Moreover, both associations continue to strongly encourage suppliers to take a tougher stance when negotiating contracts with the automakers. Ford and GM's history of demanding lower and lower prices from suppliers, a primary contributor to the industry's current problems, should now be met with "no, we can't reduce the price any further." Lower supplier margins have not increased loyalty to those suppliers —rather, the OEMs expected that they could demand still-lower costs on the next contract with the same supplier. In the words of APMA president Gerry Fedchun, "When you reach a point where you can't do the job any cheaper, it's likely that no one else can, either. If you lose the business, you're better off than operating at a loss."

In fairness, Ford and GM managements have recognized the damage caused by previous supply chain management, such as GM's legendary J. Ignacio Lopez de Arriortua, who left a stunning trail of damaged customer-supplier relationships, before a sudden exit to Volkswagen in the early 1990s. Unfortunately, the corporate spokespeople still speak in corporate legalese, which has not produced much in the way of reassurance for American supply houses.

The "New Domestics"
Then there are the new kids on the street. Toyota. Honda. Hyundai. Mercedes. Companies with established production - and expanding - plants in the U.S. While they came in with supply lines already in place, it was inevitable that they would use state-side suppliers for some of their components.

The difference between the "traditional" domestic OEMs and these new domestics may be cultural in nature. According to Fedchun, Honda and Toyota have a much more long-term view on life. While a supplier may experience greater difficulty getting onto a Honda or Toyota program than with Ford or GM, it is also difficult to leave a program.

Additionally, Fedchun notes, when Honda or Toyota wants cost savings, they send their own people to help out the supplier. The difference here is that a Toyota purchasing engineer usually has held the position for 10 years, rather than being moved around in the company. This makes the company buyer very knowledgeable about manufacturing process and cost, and it stresses the need for a potential supplier to do their "homework"— that is, costs, production methodology, return on investment, and other specific information areas—before presenting an offer.

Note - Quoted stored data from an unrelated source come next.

Properties predicted by machine learning (not simulated directly)

Calculations on VNbCAs (P6<sub>3</sub>mc) with ML-r2SCAN yield a longitudinal wave velocity of 7.24 km/s.

With ML-r2SCAN+rVV10, we obtain for AgZnInS3 (Cm) a longitudinal wave velocity of 4.48 km/s.

Calculations on Zn<sub>4</sub>LaGe<sub>3</sub> (P4/mmm) with ML-r2SCAN yield a longitudinal wave velocity of 4.33 km/s.

Calculations on MgIr<sub>4</sub>La<sub>2</sub>Si<sub>3</sub> (P-4m2) with ML-r2SCAN yield a longitudinal wave velocity of 4.61 km/s.

With ML-r2SCAN, we obtain for Pd<sub>2</sub>SnAg<sub>18</sub>Sr<sub>3</sub> (I4/mmm) a longitudinal wave velocity of 3.51 km/s.

Calculations on Rh<sub>4</sub>Fe<sub>2</sub>GaAlO<sub>12</sub> (P2<sub>1</sub>/c) with ML-r2SCAN+U yield a longitudinal wave velocity of 7.31 km/s.

Calculations on ScPt3 (Pm-3m) with ML-r2SCAN yield a longitudinal wave velocity of 4.62 km/s.

With ML-r2SCAN, we obtain for Sb<sub>2</sub>Al (I4/mmm) a longitudinal wave velocity of 3.87 km/s.

Calculations on Ag<sub>2</sub>InMgLa<sub>2</sub> (Pmm2) with ML-r2SCAN yield a longitudinal wave velocity of 3.44 km/s.

Calculations on Ni<sub>4</sub>UB (P6/mmm) with ML-r2SCAN yield a longitudinal wave velocity of 5.25 km/s.

Calculations on Rh<sub>3</sub>Mo<sub>2</sub>TcCu<sub>9</sub>V (I4mm) with ML-r2SCAN yield a longitudinal wave velocity of 5.52 km/s.

With ML-r2SCAN, we obtain for Rh<sub>12</sub>La<sub>2</sub>Sb<sub>7</sub> (P-3) a longitudinal wave velocity of 4.68 km/s.

With ML-r2SCAN, we obtain for Sr5V4Ag5Pd6 (P4/mmm) a longitudinal wave velocity of 3.69 km/s.

With ML-r2SCAN, we obtain for Ga<sub>2</sub>AuIrSr (P4/nmm) a longitudinal wave velocity of 3.53 km/s.

Calculations on Zn<sub>6</sub>LaSb<sub>3</sub>As (P-6m2) with ML-r2SCAN yield a longitudinal wave velocity of 3.72 km/s.

With ML-r2SCAN, we obtain for Cr<sub>3</sub>CeN<sub>3</sub> (P-3m1) a longitudinal wave velocity of 6.71 km/s.

Calculations on Sn<sub>2</sub>ZnSr<sub>2</sub> (C2/m) with ML-r2SCAN yield a longitudinal wave velocity of 3.85 km/s.

With ML-r2SCAN, we obtain for Hf<sub>3</sub>SrSiN<sub>6</sub> (Pm) a longitudinal wave velocity of 5.87 km/s.

Calculations on Zr4Ge3Au2O17 (P1) with ML-r2SCAN yield a longitudinal wave velocity of 5.83 km/s.

With ML-r2SCAN, we obtain for Ga<sub>2</sub>CoCa (Cmcm) a longitudinal wave velocity of 4.45 km/s.

Calculations on AlNbIrCa (P-6m2) with ML-r2SCAN yield a longitudinal wave velocity of 4.41 km/s.

Calculations on Al<sub>2</sub>MgNa<sub>3</sub>Sb<sub>2</sub>As<sub>3</sub> (Pm) with ML-r2SCAN+rVV10 yield a longitudinal wave velocity of 4.17 km/s.

Calculations on CaCuBa<sub>2</sub>Sb<sub>2</sub>F<sub>14</sub> (C2/c) with ML-r2SCAN+U yield a longitudinal wave velocity of 3.87 km/s.

With ML-r2SCAN, we obtain for Au<sub>5</sub>Ba<sub>2</sub> (R-3m) a longitudinal wave velocity of 2.63 km/s.

Calculations on Ti3Zn2Hg4 (P42) with ML-r2SCAN yield a longitudinal wave velocity of 3.67 km/s.

With ML-r2SCAN, we obtain for Sn<sub>3</sub>TaSr<sub>3</sub> (C2/m) a longitudinal wave velocity of 3.56 km/s.

With ML-r2SCAN, we obtain for La6Mg7Zn6Ir (C2/m) a longitudinal wave velocity of 3.76 km/s.

With ML-r2SCAN, we obtain for AlHf<sub>4</sub>C<sub>2</sub> (Cmcm) a longitudinal wave velocity of 5.30 km/s.

With ML-r2SCAN, we obtain for Ag<sub>3</sub>PdSc<sub>2</sub> (P3m1) a longitudinal wave velocity of 4.14 km/s.

Calculations on LaCuBe2Se4 (Cmcm) with ML-r2SCAN yield a longitudinal wave velocity of 4.60 km/s.

With ML-r2SCAN, we obtain for Pt<sub>4</sub>BiZn<sub>3</sub>Ca<sub>6</sub>Sr<sub>2</sub> (P1) a longitudinal wave velocity of 3.38 km/s.

Calculations on Al<sub>2</sub>NiGeO<sub>6</sub> (P-3m1) with ML-r2SCAN+U yield a longitudinal wave velocity of 8.48 km/s.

Crystal & Symmetry & Method & Photon energy hν at the 10 per micron onset of direct absorption [eV] \\
\hline
MnHf2(P2O7)3 & P21/c, monoclinic & ML-r2SCAN+U shifted to the HSE06 gap & 7.35 \\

Compound  Space group  Method  Result
C16H14N4O4  P-1  ML-r2SCAN+rVV10  average volume per atom 9.1 Å³/atom
Zr₁₇ZnC₄N₁₅  #166  ML-DFT-r2SCAN  B/G ratio 1.5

Estimates, from a fitted model

The room-temperature ML-estimated fundamental band gap of PNb(SeO4)2 [P21/c] is 3.53 eV.
The room-temperature ML-estimated fundamental band gap of ZnGa2SSe3 is 2.79 eV.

The good news, then, for suppliers is that the problems in the auto industry are localized in only two of the OEMs. DaimlerChrysler's business health has even started to improve, thanks to vehicles like the Chrysler 300 and the Dodge Charger. A Chinese auto manufacturer is already on the horizon, and is expected to arrive in the US by the end of the decade. Suppliers with the right product, who contribute new ideas for production into the OEM-supplier relationship (a quality all OEMs look for), always will find themselves in high position on a supplier's Rolodex. The auto industry is not at a dead end.